Precise control of the properties of light propagation along linear waveguides has always been of great importance in the world of optics and same as terahertz field. Surface plasmon polaritons (SPPs) provide the possibility of localizing and guiding electromagnetic (EM) waves in subwavelength metallic structures and constructing miniaturized optoelectronic circuits [1, 2]. The plasmonic structure could confine the EM energy within subwavelength dimensions over a wide spectral range [36]. And different surface structures or material interfaces can cause significant changes in the properties of the transmitted or propagated EM fields [7, 8], which is especially important for slowing light. Slow light is a key technology in areas of optical modulators, optical sensors, and nonlinear enhancement [913]. Based on this feature, it is already demonstrated that a kind of graded depth grating structure could confine, focus, slowdown, and even stop the THz waves along the metal surface [14, 15]. However, no one gives how much the exact propagation speed of the THz waves is, and how to realize a specific slow propagation speed. These problems are discussed in this letter and demonstrated using a two-dimensional (2D) finite-difference time-domain (FDTD) simulation technique.

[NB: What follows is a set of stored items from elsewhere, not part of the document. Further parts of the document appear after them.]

Formula, Symmetry, Functional, Colour CIELAB (L*)
Pt₄Al₆YBa₄, P4/mnc, ML-r2SCAN, 76.7
Ir₂AgAl₃Mg₆, P4/mmm, ML-r2SCAN, 83.6
Sn₃UPm, P4/mmm, ML-r2SCAN, 79.6
LaMgPd4Ga2, R-3m, ML-r2SCAN, 82.0
Au₅Ge, P1̄, ML-r2SCAN, 86.4
VCa2, I4/mmm, ML-r2SCAN, 79.4
MnCoGe2, P21/m, ML-r2SCAN, 75.5
Sc₂TaGeC, P4/mmm, ML-r2SCAN, 73.2
Nb₂Lu₂C₃, C2/m, ML-r2SCAN, 70.9
Bi₂CaO₅, Cmcm, ML-r2SCAN, 43.8
Rh2CuSi2, Pmma, ML-r2SCAN, 73.4
CaRuGaSn, Amm2, ML-r2SCAN, 74.8
PtAgSi₃, P2₁/m, ML-r2SCAN, 75.7
InZr₄SiN₂, P6̄m2, ML-r2SCAN, 78.3
Bi₃Zr₂La, P3̄m1, ML-r2SCAN+rVV10, 71.6
In₈OsLa₂, P4/mmm, ML-r2SCAN, 83.1
LiLa₄SeS₂, P2/m, ML-r2SCAN+rVV10, 64.8
ordered Mg₀.₅Zn₂.₅Ge, P4/mmm, ML-r2SCAN, 88.7
Ga₅NiZr₂, P3m1, ML-r2SCAN, 77.2
Ti₃SrN, I4/mcm, ML-r2SCAN, 75.0
Ru₂EuAs₂, I4/mmm, ML-r2SCAN, 72.9
Ni₃Ca₂Si₅, C2/c, ML-r2SCAN, 75.5
In₂HfScC₄, R3m, ML-r2SCAN, 70.4
LiMnFeIrPt2, P4/mmm, ML-r2SCAN, 83.1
Estimates from a network trained on simulations for possibly hypothetical materials:

Calculations on HgGa2O4 (Fd-3m) with ML-DD-RSH-CAM with spin-orbit coupling yield a predicted bandgap energy of 3.1 eV.
Calculations on Ag3NbO4 (R3c) with ML-r2SCAN yield a high-frequency dielectric constant ε∞ (r2SCAN) of 5.2.
Calculations on palladium monoantimonide (P63/mmc) with ML-r²SCAN+rVV10 yield a modulus of elasticity in shear of 31 GPa.
Calculations on Sm3MnGaS7 (P63) with ML-HSE06 yield a clamped-ion dielectric permittivity ε(∞) of 6.5.
Calculations on aluminum replacing beryllium (Al_Be) in BeZnSn2As4 (I-4) with ML-r²SCAN with HSE06 band edges (remark: further charges may be stable) yield a (0/+) donor level above the valence band of 1.1 eV.
With ML-r²SCAN+U+rVV10, we obtain for V2Cr4O8F5 (P-1) an incompressibility of 139 GPa.
With an ML model of a learned potential, we obtain for amorphous La59Si33Ta8 oxynitride with 14% N a ρ of 5.5 g/cm³.
Calculations on KCeTe2 (R-3m) with ML-r²SCAN+rVV10 yield an electron effective mass of 25 mₑ.
Calculations on amorphous Fe45W24B31 alloy with ML-r2SCAN (remark: a learned potential made the glass; the modulus is about 15% above a fully relaxed glass's) yield a Young's modulus (Y) of 223 GPa.
Calculations on Mn in Ir at 550 K with ML-r2SCAN yield a grain boundary segregation free energy of -0.2 eV.
With ML-r²SCAN+rVV10, we obtain for a-Ge38Si31S31 (remark: a learned potential made the glass) a ΔEf of -0.1 eV atom⁻¹.
Calculations on ML TiS3 supported on NbC(100) with ML-r²SCAN+rVV10 with HSE06 band edges (remark: this method failed a lab check) yield a Schottky barrier Φn of 0.1 eV.
Calculations on strontium zinc tungstate (R3) with ML-r2SCAN (remark: without LO-TO splitting) yield an ω_max(Γ) of 840 cm⁻¹.
With ML-r2SCAN, we obtain for La4Al3Si3Pt2 (Fmmm) a plasma energy ħω_p of 2.3 eV.
With ML-r²SCAN+U, we obtain for Na2Cr2RuC3O12 (R-3) an incompressibility of 101 GPa.
With ML-r²SCAN+rVV10, we obtain for ZnAs(010) (Pbca) on top of LaAlO3(100) (Pm-3m), coincidence cell 2 (remark: this method failed a lab check) a work of separation W_sep of 1.0 J/m2.
With ML-r²SCAN+rVV10, we obtain for P63/mmc Ru2B3(10-10) on P-6m2 InSe(0001) (remark: this method failed a lab check) a work of separation W_sep of 0.7 J/m2.
Calculations on ZnTe(110) covered by V2AlC with ML-r2SCAN yield a γ_int of 1.0 J/m2.
Calculations on Ca2ScTaO6 (P21/m) with ML-r2SCAN yield a predicted bandgap energy of 3.9 eV.
With ML-r²SCAN+rVV10, we obtain for ZrRh3(110) (Pm-3m) on top of Cu3Al(001) (Pmmn) (remark: this method failed a lab check) a work of separation W_sep of 4.1 J/m2.
With ML-r²SCAN+rVV10, we obtain for a neutral missing selenium atom (V_Se) in ScCd8Te2PtSe9 (Imma) (under selenium-rich conditions) a defect formation enthalpy ΔHf of 2.0 eV.
With ML-r2SCAN, we obtain for a neutral missing cobalt atom (V_Co) in SrCoGa (Pnma) (under cobalt-rich conditions) a defect formation enthalpy ΔHf of 0.2 eV.
With ML-r2SCAN, we obtain for the (110) surface of CsCrTaO6 (P42nm) (from the bulk band edges) a valence band maximum below the vacuum level of 6.2 eV.
With ML-r2SCAN, we obtain for CrSi7Ag5 (Cm) an incompressibility of 95 GPa.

ML-r²SCAN+rVV10 predicts that CuTbSb₂S₅ (Cmc2₁) (remark: 4f levels left out) has a predicted min. direct gap of 0.98 eV. ML-DFT-HSE06 predicts that C₆H₆ClBr₃O₂ (Pc) has a predicted min. direct gap of 5.02 eV. ML-DFT-r2SCAN predicts that La₃Zn₂Sb₃O₁₄ (R3̄m) has a predicted min. direct gap of 2.90 eV. ML-DFT-r2SCAN gives YSO₄Cl (C2/m) a predicted min. direct gap of 5.14 eV.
Estimates from a network trained on simulations:

ML-r²SCAN run on Sc₃PdAuCa₃ (P6̄, no. 174) finished: imaginary part of the interband dielectric function at 2 eV = 11.7
ML-r²SCAN run on Zr₂PtCu₃Bi₂ (P4̄m2, no. 115) finished: imaginary part of the interband dielectric function at 2 eV = 22.7
ML-r²SCAN run on CaMo₃Tc₃Ge₆ (P6mm, no. 183) finished: imaginary part of the interband dielectric function at 2 eV = 20.8
ML-r²SCAN run on Zr₄Nb₁₂Cr₃N₂ (Immm, no. 71) finished: imaginary part of the interband dielectric function at 2 eV = 27.1
ML-r²SCAN run on Sr₂NiPd₃Ge₄ (P4̄m2, no. 115) finished: imaginary part of the interband dielectric function at 2 eV = 9.9
ML-r²SCAN run on Y₂ZnSnGe (Pmmn, no. 59) finished: imaginary part of the interband dielectric function at 2 eV = 18.6
ML-r²SCAN run on NbI₂B₂ (I4/mmm, no. 139) finished: imaginary part of the interband dielectric function at 2 eV = 5.80
ML-r²SCAN run on NdNi₂Sb₂ (P4/nmm, no. 129) finished: imaginary part of the interband dielectric function at 2 eV = 17.9
ML-r²SCAN run on Sr₄Rh₃ (R3̄m, no. 166) finished: imaginary part of the interband dielectric function at 2 eV = 12.7
ML-r²SCAN run on CuAgAu (P2₁/m, no. 11) finished: imaginary part of the interband dielectric function at 2 eV = 7.1
ML-r²SCAN run on La₂RuCuN (P6̄m2, no. 187) finished: imaginary part of the interband dielectric function at 2 eV = 19.8
ML-r²SCAN run on Zr₄WAu₃ (P4/mmm, no. 123) finished: imaginary part of the interband dielectric function at 2 eV = 15.5
ML-r²SCAN run on Y₁₄Zn₇Ni₁₆Pd (P4̄m2, no. 115) finished: imaginary part of the interband dielectric function at 2 eV = 17.6
ML-r²SCAN run on Ca₅Pt (P4/mmm, no. 123) finished: imaginary part of the interband dielectric function at 2 eV = 5.48
ML-r²SCAN run on ZnGa₄Cu₅Pt (Cmmm, no. 65) finished: imaginary part of the interband dielectric function at 2 eV = 16.6
ML-r²SCAN run on Nd₁₁Ni₄In₆ (C2/m, no. 12) finished: imaginary part of the interband dielectric function at 2 eV = 19.7
ML-r²SCAN run on Rb₂ZnTaO₆ (Fm3̄m, no. 225) finished: imaginary part of the interband dielectric function at 2 eV = 0.425
ML-r2SCAN+rVV10 run on Lu₆TlAs₃S₂ (C2/m, no. 12) finished: imaginary part of the interband dielectric function at 2 eV = 8.3
ML-r²SCAN run on Sc2MgIr3 (Cmmm) finished: imaginary part of the interband dielectric function at 2 eV = 14.8
ML-r²SCAN run on Ca₂NiPt₄Sb₃ (P4̄m2, no. 115) finished: imaginary part of the interband dielectric function at 2 eV = 13.8
ML-r²SCAN run on CaMgAgGa (F4̄3m, no. 216) finished: imaginary part of the interband dielectric function at 2 eV = 12.1
ML-r²SCAN run on OsAl₃ (Cmcm, no. 63) finished: imaginary part of the interband dielectric function at 2 eV = 12.1
ML-r²SCAN run on Ca2Al6Ni4Au3 (Cmm2) finished: imaginary part of the interband dielectric function at 2 eV = 13.2
ML-r²SCAN run on Ca₆Si₃NiIr₂ (P1, no. 1) finished: imaginary part of the interband dielectric function at 2 eV = 12.9
ML-r²SCAN run on Hf₂C (I4₁/amd, no. 141) finished: imaginary part of the interband dielectric function at 2 eV = 14.1
ML-r²SCAN run on Ta₂PtBi (P4/mmm, no. 123) finished: imaginary part of the interband dielectric function at 2 eV = 22.2
ML-r²SCAN run on Zr₄Al₂V₂InAg₆ (P2/m, no. 10) finished: imaginary part of the interband dielectric function at 2 eV = 22.2
ML-r²SCAN run on Co7NiPt2 (P4/mmm) finished: imaginary part of the interband dielectric function at 2 eV = 22.3
ML-r²SCAN run on HfTiZn (P4/nmm, no. 129) finished: imaginary part of the interband dielectric function at 2 eV = 25.6
ML-r2SCAN+rVV10 run on Sr4Ac2Nb3O2 (I4/mmm) finished: imaginary part of the interband dielectric function at 2 eV = 13.7
ML-r²SCAN run on AgSn₂Te₃ (P4/mmm, no. 123) finished: imaginary part of the interband dielectric function at 2 eV = 32.8
ML-r²SCAN run on Zr₁₈TiNbIn₄ (Pmmm, no. 47) finished: imaginary part of the interband dielectric function at 2 eV = 21.6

It is known that, at THz frequencies, metals resemble in many ways a perfect conductor, and the negligible penetration of the EM fields leads to highly delocalized SPPs. However, periodically structured metal surface with grooves can achieve subwavelength confinement in metal gratings at THz or microwave frequencies [14, 15], because the dispersion relation of SPPs can be engineered at will by designing the parameters of surface grating. In this way, the confinement does not rely on the finite conductivity of the metal but is purely due to the surface structure. With such a structure, plasmonics could enable THz waves applied in many promising fields, such as near-field imaging [16] or biosensing [17], with unprecedented sensitivity. Basically, such a one-dimensional (1D) grating engraved in the metal surface has three-dimensional parameters: depth (d), width (w), and period (p).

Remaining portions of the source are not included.